The Call Over takes place on the Courts Service secure platform and is presided over by one of DMD judges. It involved inputs from Courts Service registrar staff and legal practitioners representing the Child and Family Agency (CFA) and the HSE where appropriate, as well as legal representatives for the respondent parents and GALS where appointed.
The weekly Call Over briefly discusses each matter listed for hearing that day and in the coming week. The reason for the various orders sought is not opened up due to the number of cases on the list.
A total of 739 matters were originally listed for hearing within the ten-week period. This is an average of 74 matters or ‘cases’ listed each week to be heard by the three sitting judges. The busiest list had 88 matters listed and the quietest 47 matters.
Of these 739 matters listed over 11 per cent (83 matters) were adjourned at the Call Over to a future date, some of these adjourned matters re-entered the list within the ten-week period under examination. In addition, a further two per cent (15 matters) were listed in error, struck off or the date vacated. Hence, 641 cases were scheduled to be heard during this ten-week period. It should be noted that changes to the daily lists often occur on the hearing day, including cases being adjourned or a new application being added to the list, such as an emergency care order.
The information below provides a snapshot of the volume and nature of the work of the DMD during this ten-week period.
During the 10 weeks we observed mention on the list of:
- applications for supervision, interim and care orders under the Child Care Act 1991; and applications to extend interim care orders and to review care orders
- we observed 14 applications for care orders in relation to unaccompanied minors (separated children)
- applications under section 47 of the 1991 Act raising a concern about the welfare of a child in care
- an application under section 43A of the 1991 Act (increased rights for foster carers)
- after care reviews
- re-entries due to placement breakdowns
- re-entries to facilitate the reappointment of a GAL
- private family law matters of access and guardianship concerning a child who is before the courts for a child care matter
- case management hearings, including matters in ‘for mention’, updates on onward placements and funding applications and cases where it was planned the child was going to meet with the judge.
In addition to matters under the Child Care Act 1991, there were also 18 listings in relation to applications under section 25 of the Mental Health Act 2001 (relating to 10 cases).

_EXERCISE INSTRUCTIONS_: According to the passage on the weekly Call Over, how many matters were on the busiest list?

_DATA EXCERPT_:
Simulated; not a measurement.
{"formula": "La2Al2Ge", "space_group": "Cmcm", "property": "phonon-limited electrical resistivity", "method": {"name": "An attempt at harmonic phonons and their coupling to the electrons by linear response in r²SCAN, without spin–orbit coupling, and then at the Boltzmann equation, whose result our own script scales to the converged plasma energy", "program": "dft", "known_error": "In our tests it gave 0.35 to 1.6 times the measured resistivities of 37 compounds, and typically 0.85 times."}, "notes": ["The DFT code relaxed the crystal again in r²SCAN, where its volume is the same. Linear response gave its harmonic phonons and their coupling to the electrons, on a mesh that stands for a supercell 12 Å wide. The electrons' smearing of 0.4 eV, with which the phonons were calculated, can hide a weak charge-density wave. For the sums over the Fermi surface, the phonons and their coupling were interpolated onto a much denser mesh.", "The remaining notes are on the crystal's structure and ground state.", "r²SCAN can give a metal moments that are too large, or that the real one lacks, and can choose the wrong order."], "caution": "Some of these results are doubtful; see the notes after them.", "values": {"resistivity_300K_microohm_cm": null}, "structure": {"cell": {"a": 4.17, "b": 27.106, "c": 4.58}, "sites": [["La", "4c", 0, 0.0745, 0.25], ["La", "4c", 0, 0.705, 0.25], ["Al", "4c", 0, 0.3814, 0.25], ["Al", "4c", 0, 0.4766, 0.25], ["Ge", "4c", 0, 0.8268, 0.25]], "relaxed_in": "r²SCAN", "starting_structure": "a calculated one from the Materials Project"}, "ground_state": {"method": "r²SCAN", "program": "dft", "energy_above_hull_meV_per_atom": 2, "magnetic_order": "ferromagnetic", "kind_of_order_is_decided_in_this_method": false}, "notes_on_the_results": {"notes": ["No value is given. The ground state has moments, which a run in PBEsol didn't keep, and this calculation is of the crystal without them.", "The run for the linear response has 2.8 times as many states at the Fermi level as the ground state's, so its coupling could be that of another state. Relaxed again, its volume is the same. The run's numbers follow all the same. They may be far off.", "By the Boltzmann equation, phonons give a perfect crystal 116 μΩ cm at 300 K, as the inverse of its mean conductivity. It is 71.9 along a, 236 along b and 130 along c.", "Carriers, in r²SCAN: a plasma energy of 2.66 eV, 1.12 states per eV per atom at the Fermi level, and a root mean square speed of 0.25 × 10⁶ m/s. The plasma energy is a root mean square over directions. It is 3.50 along a, 1.78 along b and 2.41 along c. The density of states is averaged over much less than 0.1 eV, and a mean over that range differs from it.", "Scattering: λ = 0.71, and λ_tr = 0.79 with each collision counted by how much it turns the current. Half of λ_tr comes from phonons under 11.8 meV. The lifetime, by Drude's formula, is 5.97 fs.", "In μΩ cm, the resistivity is 1207 λ_tr over the square of the plasma energy in eV, times 0.97 for how fully 300 K excites the phonons, and times 0.88 for the rest: the current favours the states that scatter least, and the bands change within kT of the Fermi level. With only the temperature and the phonons' excitation changed, as in Ziman's formula, it rises by 0.353% per K at 300 K, and falls to 22 μΩ cm at 77 K, where that formula errs high. Half of the resistivity at 77 K comes from phonons under 11.0 meV.", "The mean free path, weighted by the current, is 2.48 nm. That is so short that a real crystal's resistivity would begin to saturate, below this value. A square wire 8 nm wide along a, the best of three directions at right angles, would have 83.0 μΩ cm, if its walls scatter every electron diffusely. Wires in other directions may differ: in our two tests on cubic metals, they gave up to 7% more in NiAl, and about twice as much in ReO₃.", "By Drude's formula, the resistivity is scaled from the plasma energy on the Fermi surface's mesh to the converged one. The mean free path isn't scaled, and its change with the mesh isn't given. With an eighth of the points on the mesh for the Fermi surface, the resistivity comes out 4% higher, and changes by up to 6% along single directions, and the wire's differs by 4%. That is usually mostly the coarser mesh's own error, and no error bar. The full mesh's density of states is within 3% of the converged one. The phonons' own mesh wasn't refined. The phonons were calculated directly at none of the wavevectors that would double the primitive cell, so an instability there could be missed.", "The Fermi level lies on a narrow peak, where the density of states is 74% above its mean over about 0.2 eV either way. The smeared phonons don't feel that peak, and scattering would wash it out, so λ may be too high. Spin fluctuations are left out, and if they are strong here they would add to the resistivity.", "The remaining notes are on the crystal's structure and ground state.", "The magnetic order is undecided, since the lowest states are too close to rank with confidence."]}, "run_times": {"this_property": ["r²SCAN single point, 2 runs (10 atoms): 8 s (48 k-points) and 26 s (432 k-points) on 4 vCPUs (Intel Xeon).", "r²SCAN relaxation (10 atoms, 160 k-points, 5 steps): 28 s on 4 vCPUs (Intel Xeon 6975P-C).", "r²SCAN DFPT electron–phonon coupling with its ground state, Boltzmann resistivity and Eliashberg equations (10 atoms, 243 k-points, 9-point q-mesh, 4,608-point fine k- and q-mesh): 3.3 h on 60 vCPUs (Intel Xeon).", "Together these used 196 vCPU-hours."]}}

_RESULT OF THE EXERCISE_: 88 matters.